**Exercise prompt**
Below are the records; copy every line in them that holds the string "moment".

**Collected data entries**
Calculated properties

DFT-PBEsol predicts that a (110)-cut slab of V-Mo-Pd compound V<sub>2</sub>MoPd (ca. 11 Å thick) has a work function Φ of 4.7 eV. MS-B86bl predicts that the (010) facet of Ca-Pd-Au compound Ca<sub>3</sub>Pd<sub>2</sub>Au (Cmmm) (22.2-Å-thick slab) has a work function Φ of 2.6 eV. WC gives a neutral vacancy on the As sublattice in a sheet of Te<sub>2</sub>As<sub>2</sub>Se (supercell of 60 atoms) (remark: doubtful: the cells may differ in a second way, such as a distortion that only some of them made, so their differences needn't come from the stated change) a work function Φ of 4.9 eV. DFT (r2SCAN) gives a (110) film of LiNi2Si (about 10 Å thick, with Cu for the outermost Li) a work function Φ of 5.0 eV. DFT (r2SCAN) gives a (100)-cut slab of Y-Hf-Ga compound Y<sub>2</sub>HfGa<sub>2</sub> (slab thickness of about 14 Å, indexed in the ordered cell, Ga atoms nearest the surface replaced with Pb) a work function Φ of 3.4 eV. r2SCAN+SOC predicts that the (10-11) facet of Ir-Rh compound Ir<sub>4</sub>Rh (R-3m) (4.7-Å-thick slab) has a work function Φ of 5.4 eV. HSEsol+SOC gives the (100) surface plane of Cu2AuMg (I4/mmm) (5.8 Å thick film) (remark: doubtful: the k-mesh, or the interpolation on it, may be too coarse) a work function Φ of 4.2 eV. hybrid DFT (HSE06) predicts that the (10-10) surface of LaRhIn (P-62m) (19.6 Å film) has a work function Φ of 2.8 eV. DFT (r2SCAN) predicts that the (110) facet of Mg-Hf-Ir compound MgHfIr<sub>2</sub> (P4/mmm) (6.8-Å-thick slab) (remark: doubtful) has a work function Φ of 4.6 eV. BEEF-vdW gives a (10-10)-cut slab of Au-Ga compound AuGa (thickness ≈ 10 Å, Si substituted for the outermost Ga) a work function Φ of 4.9 eV. DFT (r2SCAN) gives the (100) facet of Ca-Rh-Al compound CaRh<sub>2</sub>Al<sub>2</sub> (P4/mbm) (7.4-Å-thick slab) a work function Φ of 4.4 eV. DFT (r2SCAN) predicts that CaMn<sub>2</sub>NP(100) (Cmcm) (3.6-Å-thick slab) has a work function Φ of 3.2 eV. MS1 gives rhombohedral Ni<sub>3</sub>Se<sub>2</sub>(10-10) (8.6-Å-thick slab) a work function Φ of 4.8 eV. hybrid DFT (HSE06) predicts that La<sub>2</sub>Co<sub>2</sub>Ge<sub>2</sub>N(010) (C2/m) (7.9-Å-thick slab) has a work function Φ of 3.8 eV. DFT-PBEsol predicts that the (001) facet of Mn-Pt-Ni compound Mn<sub>2</sub>Pt<sub>6</sub>Ni (Fmmm) (17.4-Å-thick slab) (remark: not the ground state) has a work function Φ of 5.3 eV. DFT-PBEsol gives the (11-20) facet of Zr<sub>3</sub>O (zirconium oxide) (P6<sub>3</sub>22) (8.4-Å-thick slab) a work function Φ of 3.4 eV. DFT-PBEsol predicts that the (010) facet of AgSnMnTe<sub>3</sub> (silver tin manganese telluride) (P2<sub>1</sub>/m) (8.1-Å-thick slab) has a work function Φ of 4.8 eV. r2SCAN+D3(BJ)-ATM gives the (100) facet of La<sub>2</sub>Pd<sub>2</sub>Ge (lanthanum palladium germanide) (P4/mbm) (11.3-Å-thick slab) a work function Φ of 2.7 eV. hybrid DFT (HSE06) predicts that a (110)-cut slab of Zr<sub>3</sub>RhN (zirconium rhodium nitride) (slab thickness of about 9 Å, indexed in the ordered cell, Zr atoms nearest the surface replaced with Ti) has a work function Φ of 3.5 eV. DFT-PBEsol gives the (001) surface of GdScGe (I4/mmm) (15.5 Å film) a work function Φ of 2.7 eV. DFT (LDA) predicts that the (001) facet of Ti-Ga compound TiGa (I4<sub>1</sub>/amd) (4.8-Å-thick slab) has a work function Φ of 4.2 eV. HSE03 gives the (110) facet of Ti-Ir-Cu compound Ti<sub>4</sub>IrCu (P4/mmm) (6.4-Å-thick slab) a work function Φ of 4.0 eV. TM gives the (100) facet of Y-Rh-Au compound Y<sub>2</sub>Rh<sub>2</sub>Au (P4/mbm) (10.7-Å-thick slab) a work function Φ of 3.3 eV. HISS predicts that the (110) facet of Ir-Pd-Ga compound Ir<sub>2</sub>PdGa<sub>3</sub> (P4/mmm) (8.2-Å-thick slab) has a work function Φ of 5.0 eV. r2SCAN+rVV10 predicts that the (010) surface of MgLa2Co2 (Immm) (11.4 Å film) has a work function Φ of 3.4 eV. DFT (LDA) gives the (100) surface of La2Au2Ga (P4/mbm) (15.7 Å film) a work function Φ of 3.4 eV. DFT-PBEsol predicts that the (010) facet of W-Ru-Al compound WRu<sub>6</sub>Al<sub>5</sub> (Cmmm) (19.0-Å-thick slab) has a work function Φ of 4.7 eV. hybrid DFT (HSE06) gives the (100) facet of Pd-Cu compound Pd<sub>3</sub>Cu<sub>7</sub> (C2/m) (12.9-Å-thick slab) a work function Φ of 4.3 eV. DFT-PBEsol predicts that the (110) surface of Nb5W4Mo (P4/mmm) (9.1 Å film) has a work function Φ of 4.6 eV. DFT (r2SCAN) gives the (110) facet of Sc-Ti-Cu-Al compound ScTiCu<sub>4</sub>Al<sub>2</sub> (I4<sub>1</sub>/amd) (10.7-Å-thick slab) a work function Φ of 4.2 eV. DFT (r2SCAN) predicts that Sc<sub>3</sub>As<sub>2</sub>S(10-10) (P-3m1) (9.8-Å-thick slab) has a work function Φ of 3.9 eV. hybrid DFT (HSE06) gives the (100) facet of Mg-Sc-Sn compound Mg<sub>2</sub>ScSn<sub>3</sub> (Cmmm) (6.7-Å-thick slab) a work function Φ of 4.1 eV.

{"compound": "orthorhombic FrAlHBr3", "space_group": "Pnma", "method": "r2SCAN+rVV10", "theoretical bandgap energy [eV]": 5.70}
First-principles data

compound & space group & system & functional & remark & result \\
\hline
Bi3TeSe3 & P21/m & - & GGA-PBEsol & without LO-TO splitting & highest zone-center phonon 162 cm⁻¹ \\
In8Se7S & P3m1 & neutral Se vacancy (site 2 of 7), 48-atom cell & HSE06+D3(BJ) & - & calculated widest gap near the Fermi level 0.966 eV; calculated gap between filled and empty levels 0.966 eV \\
Ga3AlP4 & I-42m & Se substituting for P, 1 in 16 & DFT-LDA & doubtful: it includes the strain energy of another functional's geometry & substitution energy 0.7 eV \\
MnMg₂I₆ & P3̄1m & - & r²SCAN+SOC & - & largest spin moment on one atom 4.473 μB; largest orbital moment on one atom, in size 0.015 μB \\
Sn₂FeLiO₆ & C2/c & - & GGA-PBEsol & not the ground state & formation energy -1.6 eV per atom \\
ordered Sn₀.₇₅Ge₀.₂₅Se & Pm & Se-site Te (Te_Se) (site 1 of 4), substituted fraction x = 1/16 & PET-OMAD-S (machine-learned potential) & doubtful: it includes the strain energy of another functional's geometry & substitution energy 0.3 eV \\
Ca₂RbCl₅ & Immm & (100) surface plane, t_film = 4.2 Å & HSE12 & - & calculated smallest direct gap 6.301 eV \\
PtCo₂ & Pnma & (100) surface plane, t_film = 7.7 Å & GGA-PBEsol & - & work function 4.7 eV \\
GaScY₂N₄ & C2/m & - & HSE06 hybrid DFT & - & calculated widest gap near the Fermi level 1.603 eV; calculated gap between filled and empty levels 1.603 eV \\
CuY₂Te & - & slab cut parallel to the (010) plane, ~11 Å thick, indexed on the ordered crystal's axes & vdW-DF & - & density of states within about 0.2 eV of the Fermi level 0.860 states/eV per atom \\
Cs2BaThS4 & P2/m & - & MACE-MPA-0 (machine-learned potential) & - & bulk modulus 32 GPa \\
Mo6SnSe8 & R-3 & As substituting for Sn, 1 in 4 & DFT-LDA & - & density of states within about 0.4 eV of the Fermi level 0.452 states/eV per atom \\
ZrCuGe & P4/nmm & - & HSE06 hybrid DFT & - & calculated band gap 0.0 eV \\
SnLa₆P₂Se₃ & P1̄ & Se-site Te (Te_Se) (site 1 of 2), substituted fraction x = 1/9 & HISS & - & density of states within about 0.4 eV of the Fermi level 0.283 states/eV per atom \\
PtTeSe₄ & P1̄ & - & r²SCAN+D3(BJ) & without LO-TO splitting & highest zone-center phonon 225 cm⁻¹ \\
InTiZr₂ & P4/mmm & Zr-site Nb (Nb_Zr), substituted fraction x = 1/16 & GGA-PBEsol & - & substitution energy 0.5 eV \\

Calculations on Zn₄Au₄MgLiBa₂ (space group C2/m) with HSE06 hybrid DFT yield a calculated band gap of 0.00 eV.
Calculations on GaNaAs (space group C2/m) (at 6 GPa) with HSE06 hybrid DFT yield a frequency of the lowest Γ-point optical mode (negative values denote imaginary frequencies) of 84.01 cm-1.
With DFT (PBEsol), we obtain for zinc-blende AlAs (space group F-43m) a polycrystalline Poisson's ratio ν (Hill average) of 0.270, a theoretical Vickers hardness (H_v, empirical model) of 5.946 GPa, an isotropic aggregate V_P of 5.815 km s⁻¹, a S-wave velocity of the polycrystalline material of 3.266 km s⁻¹ and a θ_D from elastic constants of 380.9 K. Measurements on AlAs (F-43m) find a Poisson's ratio of 0.26 (zincblende), a microindentation hardness of 5 GPa (sphalerite, 50 g load), a longitudinal speed of sound of 5.7 km/s (approximate, derived from GaAs/AlAs superlattice line frequencies with elastic model, along growth axis, Raman folded acoustic phonons) and a Debye temperature of 417 K (sphalerite).
With DFT (PBEsol), we obtain for InGa2P2As (space group I-4m2) (at 1 GPa) (remark: without LO-TO splitting) a highest optical phonon frequency at Γ of 352 cm-1.
Calculations on GaInSc₂N₄ (space group P3m1) (+1.6% uniaxial strain along [0001]) with rSCAN yield a calculated minimum direct band gap of 1.697 eV.
With DFT-LDA, we obtain for ZrScSi₂As₂ (space group P4mm) an average DOS within approximately ±0.4 eV of the Fermi level of 0.529 states/eV per atom.
Calculations on ZnSe (space group R3m) with DSH+SOC yield a calculated minimum direct band gap of 2.839 eV. In the lab, ZnSe (F-43m) shows a band gap of 2.7 eV (p-type).
With AM05, we obtain for HgP₂ (space group Pna2₁) a volume per atom of 22.8 Å3/atom.
With PET-OMat-S (machine-learned potential), we obtain for Cd2Hg2ZnS5 (space group R3m) a volume per atom of 25.3 Å3/atom.
Calculations on GaMg₂AsN₄ (space group Pmn2₁) with DFT-LDA yield an E_f of -0.87 eV atom⁻¹.
Calculations on ordered CdS₀.₂₅Se₀.₇₅ (space group Pm) (-0.8% biaxial strain in the (001) plane) with HSE06 hybrid DFT yield a calculated band gap of 1.62 eV.
Calculations on ZnVCaF₆ (space group P312) (on the lattice of SrVZnF6) with ωB97X yield a net spin moment of 0.33 μ_B/atom.
Calculations on NbSc₂B₆ (space group P6/mmm) with r2SCAN meta-GGA yield a lattice parameter a of 5.393 Å, a unit-cell edge length c of 3.436 Å, a ρ of 4.752 g/cm3 and a mean NN distance of 2.019 Å.
With DFT (PBEsol), we obtain for Zn₃Ru₂CuTi₆ (space group Cmmm) an isotropic aggregate V_P of 5.670 km s⁻¹, a S-wave velocity of the polycrystalline material of 2.788 km s⁻¹ and a θ_D from elastic constants of 382.0 K.
Calculations on Pb2HgS3 (space group Cmcm) with DFT (PBEsol) (remark: without LO-TO splitting) yield a highest optical phonon frequency at Γ of 265 cm-1.
Calculations on BaBO₃ (space group P1) with r2SCAN meta-GGA yield a bulk modulus K of 40 GPa.
With rMS-RPBEl, we obtain for Sr2HfAlO6 (space group Fm-3m) a volume per atom of 12.7 Å3/atom.
Calculations on zinc blende MgSe (space group F4̄3m) (+3% biaxial strain in the (110) plane) with HSE06 hybrid DFT yield a calculated minimum direct band gap of 3.249 eV. As measured, unstrained MgSe (zincblende, F-43m) has a band gap of 4.0 eV.
Calculations on Zn₄In₃Pd (space group P4/mmm) with PET-OMAD-S (machine-learned potential) (remark: doubtful: it relaxed to a cell whose proportions differ from the given one's by over 8%) yield an E_f of -0.04 eV atom⁻¹.
Calculations on Ni₃PtO₆ (space group R3) (+3% biaxial strain in the (0001) plane) with r2SCAN meta-GGA yield a lattice parameter a of 5.141 Å, a unit-cell edge length c of 13.06 Å, a ρ of 7.783 g/cm3, a mean NN distance of 1.948 Å, a shortest O–neighbor distance in the first coordination shell of 1.922 Å and a longest O–neighbour distance in the first coordination sphere of 2.185 Å.
With r2SCAN meta-GGA, we obtain for Mg₂SrN₂ (space group P3̄m1) (+2% biaxial strain in the (0001) plane) a strain perpendicular to the (0001) plane of -1.035 %.
With HSE06 hybrid DFT, we obtain for VAu₃Se₄ (space group P4̄3m) a calculated minimum direct band gap of 1.561 eV.
With HISS, we obtain for ordered Zr₀.₅Ti₀.₅Zn₅ (space group C2/m) an average DOS within approximately ±0.4 eV of the Fermi level of 0.328 states/eV per atom, a Hill-averaged shear modulus G_H of 54.30 GPa, a Young's modulus E in the Hill approximation of 136.7 GPa, a maximum zone-centre vibrational frequency of the computational cell of 260.9 cm-1, a polycrystalline Poisson's ratio ν (Hill average) of 0.259 and an isotropic aggregate V_P of 4.842 km s⁻¹.
Calculations on Na₂SiTeO₆ (space group R3) with r2SCAN meta-GGA yield a ρ of 4.348 g/cm3, a mean NN distance of 1.911 Å, a lattice parameter a of 4.982 Å, a unit-cell edge length c of 15.87 Å and a Na-site bond distance averaged over the first neighbor shell of 2.332 Å.
Calculations on Mg₂ZnCaO₄ (space group Pmm2) with DFT-LDA yield a maximum zone-centre vibrational frequency of the computational cell of 578.4 cm-1 and a formation energy referenced to the Pmmn phases of CaMgO₂ and ZnMgO₂ of 28.96 meV atom⁻¹.
With rigid-ion Morse (force field), we obtain for Sr3GeO5 (space group P-43m) (at 5 GPa) a volume per atom of 16.3 Å3/atom.
With SevenNet-l3i5+D3(BJ) (machine-learned potential), we obtain for ordered Ga₀.₅Al₀.₅N (space group P3m1) (+2.4% biaxial strain in the (10-10) plane) a volume per atom of 11.3 Å3/atom.
Calculations on monoclinic ZrO₂ (space group P2₁/c) (at 10 GPa) with DFT (PBEsol) (remark: without LO-TO splitting) yield a highest optical phonon frequency at Γ of 744 cm-1. Experiment gives ZrO2 (monoclinic, P21/c) at ambient pressure a highest zone-centre phonon of 753 cm⁻¹ (powder, Raman spectroscopy).
With HSE06 hybrid DFT, we obtain for MgGeN₂ (space group P3m1) a calculated minimum direct band gap of 1.468 eV. In the lab, MgGeN2 (Pna21) shows a band gap of 4.28 eV (film, optical transmittance).
With SevenNet-0 (machine-learned potential), we obtain for Mg3ZrIr4 (space group P4/mmm) a frequency of the lowest Γ-point optical mode (negative values denote imaginary frequencies) of 53.82 cm-1.
With WC, we obtain for Sc₂SbSe (space group P4/mmm) an average DOS within approximately ±0.2 eV of the Fermi level of 0.482 states/eV per atom and a mean carrier speed at the Fermi energy of 5.263 10⁵ m/s.
Calculations on AuCaF₅ (space group P1̄) (+1% biaxial strain in the (001) plane, other dimensions held) with rSCAN yield a calculated band gap of 2.89 eV.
Simulation summary

| Compound | Space group | Case | Method | Remark | Result |
|---|---|---|---|---|---|
| ordered BiSbSe0.5Te2.5 | - | neutral Se antisite on the Te site (next to 1 Bi and 2 Sb) in a sheet, 20-atom cell | DFT (PBE) | - | thickness between the outermost atoms 7.444 angstrom; average outward breathing displacement of the defect's nearest neighbours -0.027 angstrom; max. displacement of host atoms 0.048 angstrom |
| Hf3S5Se | - | substitutional As on the S site (site 1 of 2) in a sheet, 5% As | r2SCAN meta-GGA | - | thickness between the outermost atoms 3.100 angstrom; doped-site bond distance d_avg, averaged over the 3 nearest neighbours 2.671 angstrom; change in the in-plane area per atom -0.407 % |
| ordered Al0.5Ga0.5Te | - | substitutional Pb on the Ga site in a sheet, 20% Pb | r2SCAN meta-GGA | - | thickness between the outermost atoms 3.799 angstrom; doped-site bond distance d_avg, averaged over the 4 nearest neighbours 3.031 angstrom; change in the in-plane area per atom 2.885 % |
| C | - | B at a substitutional site in a sheet, 1.85% B | DFT (PBE) | - | thickness between the outermost atoms 0.000 angstrom; doped-site bond distance d_avg, averaged over the 3 nearest neighbours 1.489 angstrom; change in the in-plane area per atom 0.592 % |
| HfS6TaZr | - | neutral vacancy on the S sublattice (next to 1 Hf and 2 Ta) in a sheet, 27-atom cell | DFT (PBE) | - | thickness between the outermost atoms 3.216 angstrom; average outward breathing displacement of the defect's nearest neighbours 0.401 angstrom; max. displacement of host atoms 0.460 angstrom |
| Sb2Te3 | - | Si substituting for Sb in a sheet, 25% Si | DFT (PBE) | - | thickness between the outermost atoms 7.372 angstrom; doped-site bond distance d_avg, averaged over the 6 nearest neighbours 2.899 angstrom; change in the in-plane area per atom -4.697 % |
| ordered SnS1.5Se0.5 | - | neutral vacancy on the Se sublattice in a sheet, 36-atom cell | r2SCAN meta-GGA | - | thickness between the outermost atoms 3.562 angstrom; average outward breathing displacement of the defect's nearest neighbours 0.097 angstrom; max. displacement of host atoms 0.583 angstrom |
| PSi | - | neutral vacancy on the P sublattice (site 1 of 3) in a sheet, 36-atom cell | DFT (PBE) | - | thickness between the outermost atoms 4.796 angstrom; average outward breathing displacement of the defect's nearest neighbours -0.138 angstrom; max. displacement of host atoms 0.366 angstrom |
| Br2Pb | - | substitutional Sb on the Pb site in a sheet, 25% Sb | DFT (PBE) | - | thickness between the outermost atoms 3.633 angstrom; doped-site bond distance d_avg, averaged over the 6 nearest neighbours 3.105 angstrom; change in the in-plane area per atom 1.149 % |
| CdCl2 | - | neutral vacancy on the Cl sublattice in a sheet, under +0.8% of biaxial strain in its plane, 36-atom cell | DFT (PBEsol) | - | thickness between the outermost atoms 2.989 angstrom; average outward breathing displacement of the defect's nearest neighbours -0.055 angstrom; max. displacement of host atoms 0.151 angstrom |
| Cl2Pb | - | substitutional Te on the Cl site in a sheet, 12.5% Te | DFT (PBEsol) | - | thickness between the outermost atoms 3.597 angstrom; doped-site bond distance d_avg, averaged over the 3 nearest neighbours 3.119 angstrom; change in the in-plane area per atom -0.694 % |
| FeS2 | - | (001) surface slab, about 8 Å thick, with Te for the outermost S | DFT-LDA | doubtful | thickness between the outermost atoms 7.491 angstrom; nearest-neighbor distance between a substituted site and the rest of the film 2.423 angstrom |
| AlSb | - | neutral Al antisite on the Sb site in a sheet, 36-atom cell | DFT (PBEsol) | - | thickness between the outermost atoms 6.436 angstrom; average outward breathing displacement of the defect's nearest neighbours -0.136 angstrom; max. displacement of host atoms 0.255 angstrom |
| Sb2Se2Te | - | neutral Se vacancy (6-fold site) in a sheet, under -1.5% of biaxial strain in its plane, 35-atom cell | DFT (PBE) | - | thickness between the outermost atoms 7.288 angstrom; average outward breathing displacement of the defect's nearest neighbours -0.087 angstrom; max. displacement of host atoms 0.297 angstrom |
| ordered GeSe0.5Te0.5 | No. 11 | two-dimensional (2D) nanosheet, 2 layers | rev-vdW-DF2 | doubtful: the cells may differ in a second way, such as a distortion that only some of them made, so their differences needn't come from the stated change | thickness between the outermost atoms 20.50 angstrom; avg. interlayer spacing 11.77 angstrom |
| ordered In0.5Ga0.5Te | - | substitutional Ge on the Ga site in a sheet, 25% Ge | r2SCAN meta-GGA | - | thickness between the outermost atoms 5.295 angstrom; doped-site bond distance d_avg, averaged over the 4 nearest neighbours 2.770 angstrom; change in the in-plane area per atom 1.413 % |
| NbSe2 | - | substitutional P on the Se site in a sheet, under +0.5% of biaxial strain in its plane, 12.5% P | DFT (PBEsol) | - | thickness between the outermost atoms 3.435 angstrom; doped-site bond distance d_avg, averaged over the 3 nearest neighbours 2.412 angstrom; change in the in-plane area per atom 0.000 % |
| HfSe2 | - | neutral Hf vacancy in a sheet, 36-atom cell | DFT (PBEsol) | - | thickness between the outermost atoms 3.177 angstrom; average outward breathing displacement of the defect's nearest neighbours -0.013 angstrom; max. displacement of host atoms 0.082 angstrom |
| HfSeTe | - | neutral Hf vacancy in a sheet, under +4.8% of biaxial strain in its plane, 36-atom cell | DFT (PBE) | - | thickness between the outermost atoms 3.262 angstrom; average outward breathing displacement of the defect's nearest neighbours 0.231 angstrom; max. displacement of host atoms 0.413 angstrom |
| ordered MoSe0.25S0.75Te | - | neutral vacancy on the Mo sublattice (next to 3 S and 3 Te) in a sheet, 36-atom cell | DFT (PBEsol) | - | thickness between the outermost atoms 3.569 angstrom; average outward breathing displacement of the defect's nearest neighbours -0.002 angstrom; max. displacement of host atoms 0.092 angstrom |
| BiSb2ScTe6 | - | neutral vacancy on the Te sublattice (site 2 of 6) in a sheet, 20-atom cell | DFT (PBEsol) | - | thickness between the outermost atoms 7.254 angstrom; average outward breathing displacement of the defect's nearest neighbours -0.094 angstrom; max. displacement of host atoms 0.241 angstrom |
| Mo3SSe3Te2 | - | neutral vacancy on the Se sublattice (site 2 of 3) in a sheet, 27-atom cell | DFT (PBEsol) | - | thickness between the outermost atoms 3.679 angstrom; average outward breathing displacement of the defect's nearest neighbours -0.028 angstrom; max. displacement of host atoms 0.095 angstrom |
| Cd | - | (111) surface slab, about 13 Å thick | DFT (PBEsol) | doubtful | thickness between the outermost atoms 10.28 angstrom |
| MoS4Ta | - | substitutional P on the S site (next to 1 Mo and 2 Ta) in a sheet, 4.17% P | DFT (PBE) | - | thickness between the outermost atoms 3.175 angstrom; doped-site bond distance d_avg, averaged over the 3 nearest neighbours 2.448 angstrom; change in the in-plane area per atom -0.002 % |
| H2La | - | (111) surface slab, about 10 Å thick, with N for the outermost H | DFT (PBEsol) | - | thickness between the outermost atoms 7.826 angstrom; nearest-neighbor distance between a substituted site and the rest of the film 2.306 angstrom |
| OSn | - | substitutional F on the O site in a sheet, 12.5% F | DFT (PBEsol) | - | thickness between the outermost atoms 2.452 angstrom; doped-site bond distance d_avg, averaged over the 4 nearest neighbours 2.381 angstrom; change in the in-plane area per atom -0.382 % |
| MgCdCl4 | - | neutral Mg vacancy in a sheet, 24-atom cell | DFT (PBEsol) | - | thickness between the outermost atoms 3.003 angstrom; average outward breathing displacement of the defect's nearest neighbours 0.152 angstrom; max. displacement of host atoms 0.207 angstrom |
| ordered W0.5Mo0.5S1.5Se0.5 | - | substitutional Sc on the Mo site in a sheet, 16.7% Sc | r2SCAN meta-GGA | - | thickness between the outermost atoms 3.268 angstrom; doped-site bond distance d_avg, averaged over the 6 nearest neighbours 2.558 angstrom; change in the in-plane area per atom 2.701 % |
| MoS4Se2W2 | - | substitutional Fe on the W site (next to 6 S) in a sheet, 16.7% Fe | r2SCAN meta-GGA | - | thickness between the outermost atoms 3.396 angstrom; doped-site bond distance d_avg, averaged over the 6 nearest neighbours 2.305 angstrom; change in the in-plane area per atom 0.005 % |
| brucite-type FeH2O2 | - | two-dimensional (2D) nanosheet, 2 layers | r²SCAN+rVV10 | - | thickness between the outermost atoms 8.453 angstrom; avg. interlayer spacing 4.470 angstrom |
| TaWS4 | - | Cl substituting for S (next to 1 Ta and 2 W) in a sheet, 4.17% Cl | DFT (PBE) | - | thickness between the outermost atoms 3.203 angstrom; doped-site bond distance d_avg, averaged over the 3 nearest neighbours 2.529 angstrom; change in the in-plane area per atom -0.029 % |
| NbS4W | - | substitutional P on the S site (next to 1 Nb and 2 W) in a sheet, 6.25% P | DFT (PBEsol) | - | thickness between the outermost atoms 3.145 angstrom; doped-site bond distance d_avg, averaged over the 3 nearest neighbours 2.424 angstrom; change in the in-plane area per atom 0.094 % |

**Written answer**
MnMg₂I₆ & P3̄1m & - & r²SCAN+SOC & - & largest spin moment on one atom 4.473 μB; largest orbital moment on one atom, in size 0.015 μB \\
Calculations on ZnVCaF₆ (space group P312) (on the lattice of SrVZnF6) with ωB97X yield a net spin moment of 0.33 μ_B/atom.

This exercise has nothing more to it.